The choreographers are essentially exploring emotions within an implied architecture. In Veldman’s “frame of view,” doorways, literally and metaphorically, are passages. Her dancers focus on emotion and behavior with frightful, or ludicrous facial expressions and big, floppy, athletic steps. Do we move differently in private than in public? “You travel,” she says, “It can start off being funny and then it can become something really sad… I allow for that space to happen.” Veldman creates a dreamy, Second Life-like space with extremes of tempo, illusionistic lighting, and an unlikely string of musical selections— Dean Martin, Jacques Offenbach, the Kronos Quartet, and Nina Simone.

Veldman’s “frame of view” is her first creation for an American company. She agreed that it took off from its original inspiration: doors through which we show or hide emotions. “The fact that these dancers are living here, and I am working here [in America]— there is of course that,” she admitted during rehearsal. The first section is noir. The silliness releases us from the weight of the Pite and the Veggetti. Then, lighthearted show-dance and caricature to “The Door is Still Open (To My Heart)” with exaggerated swinging walks, reeling turns, interpolating groups, and an avalanche of Rockettes. The best clowning touches our inner sanctum.
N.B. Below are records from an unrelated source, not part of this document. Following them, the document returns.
{"compound": "ScInSe2", "space_group": "#156", "method": "ML-r2SCAN shifted to the HSE06 gap", "direct absorption onset at α = 1 μm⁻¹ [eV]": 2.0}
{"compound": "SnZn2Y3", "space_group": "#164", "method": "ML-DFT-r2SCAN", "imaginary part of the relative permittivity at 633 nm": 24}
{"compound": "In4Pd2LaSr", "space_group": "#38", "method": "ML-DFT-r2SCAN", "maximum plasma frequency [eV]": 3.8}
{"compound": "EuBr2", "space_group": "#62", "method": "ML-r2SCAN+rVV10 and HSE06", "intensity of the strongest IR band [km/mol]": 67}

# Learned estimates of DFT results for materials that may not exist

According to ML-r2SCAN+U and HSE06, RbNi3MoAsO9 in C2 has a strongest infrared line of 630 cm-1.
According to ML-r2SCAN and HSE06, Rb7Rh4O19 in P-1 has a strongest infrared line of 765 cm-1.
At the ML-r2SCAN+rVV10 and r2SCAN level, Ba4Zn8In14Se31S2 in R-3c shows a strongest infrared line of 210 cm-1.
According to ML-r²SCAN, Ba3In2(PO4)4 in P21/c has a strongest infrared line of 1031 cm-1.
At the ML-r²SCAN level, NaCa4Cu3SiAsS7 in Pban shows a strongest infrared line of 440 cm-1.
According to ML-r2SCAN+rVV10 and r2SCAN, Cd2Sn2Sb3P in C2 has a strongest infrared line of 302 cm-1.
According to ML-r²SCAN, GaAgHgTe2S4 in I212121 has a strongest infrared line of 265 cm-1.
According to ML-r²SCAN, Cs3TiF7 in P4/mbm has a strongest infrared line of 579 cm-1.
According to ML-r2SCAN+U and HSE06, Ba2NiSe4O10Cl2 in P-1 has a strongest infrared line of 699 cm-1.
At the ML-r2SCAN+U and HSE06 level, RhSiP3O11 in R-3c shows a strongest infrared line of 1024 cm-1.
At the ML-r²SCAN level, CsNi2Ta3O10 in P4/mmm shows a strongest infrared line of 325 cm-1.
According to ML-r2SCAN+rVV10 and r2SCAN, Mg3CdTe4 in P-43m has a strongest infrared line of 248 cm-1.
According to ML-r2SCAN+rVV10 and HSE06, C16H12MnAs2O4 in P-1 has a strongest infrared line of 1331 cm-1.
According to ML-r²SCAN, PrBiHf2O7 in P21 has a strongest infrared line of 296 cm-1.
At the ML-r²SCAN level, ErCr2Ag3GeO11 in P3m1 shows a strongest infrared line of 807 cm-1.
At the ML-r²SCAN level, InGa12RuO20 in C2/m shows a strongest infrared line of 450 cm-1.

Machine-learning estimates:

Calculations on triclinic magnesium pyroborate with ML-DFT-r2SCAN yield a static k value of 6.8.
With ML-r2SCAN and HSE06, we obtain for SrCr2SbF16 (space group Pmmm) a static k value of 5.82.
With ML-DFT-r2SCAN, we obtain for LiInF4 (space group Pbcn) a static k value of 7.5.
With ML-r2SCAN and r2SCAN+rVV10, we obtain for Ag3VS4 (space group P-43m) a static k value of 5.81.
With ML-DFT-r2SCAN, we obtain for BiTiF7 (space group P21) a static k value of 19.0.
With ML-DFT-r2SCAN, we obtain for La2BeGa2O7 (space group P-1) a static k value of 14.9.
Calculations on W2RuPdSb2 (space group I-42d) with ML-DFT-r2SCAN yield a static k value of 32.0.
Calculations on AlSn7PS18 (space group P42/nmc) with ML-r2SCAN and r2SCAN+rVV10 yield a static k value of 10.7.
Calculations on Ca3TiMnO7 (space group I-4m2) with ML-r2SCAN+U, with HSE06's ε∞ yield a static k value of 45.4.
Calculations on Y2InAsO7 (space group Imma) with ML-DFT-r2SCAN yield a static k value of 19.2.
Calculations on Ba6Y2Ti4O17 (space group P63/mmc) with ML-DFT-r2SCAN yield a static k value of 30.7.
With ML-r2SCAN+U and HSE06, we obtain for RaMg14Ni6O22 (space group P1) a static k value of 13.3.
With ML-DFT-r2SCAN, we obtain for CsYGe3P2Se5S8 (space group C2) a static k value of 8.2.
Calculations on Fe7Ge5O18 (space group P1) with ML-r2SCAN+U, with HSE06's ε∞ yield a static k value of 12.4.
Calculations on MgSe2 (space group Pa-3) with ML-DFT-r2SCAN yield a static k value of 10.0.
With ML-DFT-r2SCAN, we obtain for K4Ce4Mg3Ga2Se16 (space group C2/m) a static k value of 15.2.
With ML-DFT-r2SCAN, we obtain for RbOCl·Cl2O (space group P21/c) a static k value of 6.36.
With ML-r2SCAN+U and HSE06, we obtain for CuSi2NiF12 (space group P63/m) a static k value of 4.63.
Calculations on CsGdB2S5 (space group Imm2) with ML-DFT-r2SCAN yield a static k value of 8.3.
With ML-r2SCAN0, we obtain for PbNbF7 (space group Pc) a static k value of 19.1.
With ML-DFT-r2SCAN, we obtain for AsPWO6 (space group P-1) a static k value of 9.7.
Calculations on CuBr2O6 (space group C2/m) with ML-r2SCAN+U and HSE06 yield a static k value of 7.6.
With ML-DFT-r2SCAN, we obtain for ScWO4Cl (space group P-1) a static k value of 8.6.
Calculations on Ba2Mg2BiSbO (space group I4mm) with ML-r2SCAN and r2SCAN+rVV10 yield a static k value of 19.5.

Estimates, from a fitted model

For each compound: ML-estimated formation enthalpy [eV/atom]; ML-estimated thermal conductivity [W/(cm K)]
cobalt diboride: -0.19 0.40
SbNH2: 0.08 0.061
Rh3C: -0.01 0.22
IClPb: -0.9 0.0050
GaSb12: -0.03 0.041
MoCo2 (No. 194): -0.04 0.20
K10Ti2Re3F30: -3.0 0.012
I6F6: -0.9 0.012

Task: estimate the ML-r2SCAN+rVV10 with HSE06 band edges result for the Sc2Si2O7(110)–TiN(001) interface.
Answer: Schottky barrier Φ_n 1.25 eV

Q: What does ML-r2SCAN+rVV10 with HSE06 band edges give for the CaMoO4(001)–AgMg(110) interface?
A: The Schottky barrier Φ_n is 0.42 eV.

Task: estimate the ML-r2SCAN+rVV10 with HSE06 band edges result for Sn(100) on Ga2O3(0001) (corundum structure).
Answer: Schottky barrier Φ_n 1.39 eV

Task: estimate the ML-r2SCAN+rVV10 with HSE06 band edges result for the Li2CO3(001)–CuAu(101) interface.
Answer: Schottky barrier Φ_n 4.33 eV

Q: What does ML-r2SCAN+rVV10 with HSE06 band edges give for the LiNbO3(11−20)–Cu(111) interface?
A: The Schottky barrier Φ_n is 0.84 eV.

Q: What does ML-r2SCAN+rVV10 with HSE06 band edges give for the LaAlO3(10−14)–Al(111) interface?
A: The Schottky barrier Φ_n is 1.02 eV.

Task: estimate the ML-r2SCAN+rVV10 with HSE06 band edges result for Sb(0001) on Li2O(111) (antifluorite structure).
Answer: Schottky barrier Φ_n 5.43 eV

Task: estimate the ML-r2SCAN+rVV10 with HSE06 band edges result for Re(0001) on ThO2(110) (fluorite structure).
Answer: Schottky barrier Φ_n 2.77 eV

Q: What does ML-r2SCAN+rVV10 with HSE06 band edges give for Zn(0001) on NaTaO3(120) (orthorhombic perovskite structure)?
A: The Schottky barrier Φ_n is -0.02 eV.

Q: What does ML-r2SCAN+rVV10 with HSE06 band edges give for Bi(0001) on NaF(001) (rock salt structure)?
A: The Schottky barrier Φ_n is 4.43 eV.

Q: What does ML-r2SCAN+rVV10 with HSE06 band edges give for the Mg-terminated KMgF3(001)–Zn(0001) interface?
A: The Schottky barrier Φ_n is 4.55 eV.

Task: estimate the ML-r2SCAN+rVV10 with HSE06 band edges result for Nb(110) on Sb2O3(100) (valentinite structure).
Answer: Schottky barrier Φ_n 1.00 eV

Task: estimate the ML-r2SCAN+rVV10 with HSE06 band edges result for the CaO(110)–CuPd(110) interface.
Answer: Schottky barrier Φ_n 2.59 eV

Task: estimate the ML-r2SCAN+rVV10 with HSE06 band edges result for the InTaO4(010)–CuPd(110) interface.
Answer: Schottky barrier Φ_n 2.20 eV

Q: What does ML-r2SCAN+rVV10 with HSE06 band edges give for Nb(110) on Y2SiO5(001) (X2 oxyorthosilicate structure)?
A: The Schottky barrier Φ_n is 2.40 eV.

Task: estimate the ML-r2SCAN+rVV10 with HSE06 band edges result for the TiO2-terminated SrTiO3(001)–Au(001) interface.
Answer: Schottky barrier Φ_n 0.68 eV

In “memory/measure,” first on the program, Veggetti balances spoken text, movement, and music. About the score by frequent collaborator Paolo Aralla, Veggetti says “I was as much the composer as he was the choreographer, for the whole thing to hold together.” They worked on it for a year, beginning with Ingmar Bergman’s “After the Rehearsal,” and taking that to an ambiguous, dreamy, set of stage directions that the dancers do not follow to the letter. They act independently. It is as if we are hearing their inner thoughts, but they are actually part of an intricate choreography.

Veggetti used the term meta-theatrical for the narrative he creates. It is at once airy, decompressed storytelling and a study of movement in space. For “memory/measure,” he cites Virginia Woolf’s “Waves,” and late Beckett. The performers are mute against an offstage voice. In particular, Beckett’s “Quad” is a dance-play for four people in a square.

“memory/measure” —the title comes from an important 14th century dance treatise by Guglielmo Ebreo da Pesaro— is for four dancers who move along straight line trajectories. A dancer walks around the perimeter of a white square resembling a Greek frieze figure and half disappears into the outer blackness. These striking images, and Veggetti’s style, might be called meta-classical. In another duet partners turn with clasped hands as if dancing together in the living room. In his way of wedding the pedestrian and the classical, Veggetti takes Jerome Robbins’s ballet choreography a step further.

Each choreographer brings a very specific language, similarly abstract and narrative, but coming from three very different places. Shall we say, Canada, Italy, and the Netherlands. Two dancers debut this winter. Soojin Choi performs in all three program offerings. Spanish Marina Mascarell hails from Nederlands Dans Theatre II. The Cedar Lake dancers are amazingly capable of transporting us into each choreographic vision.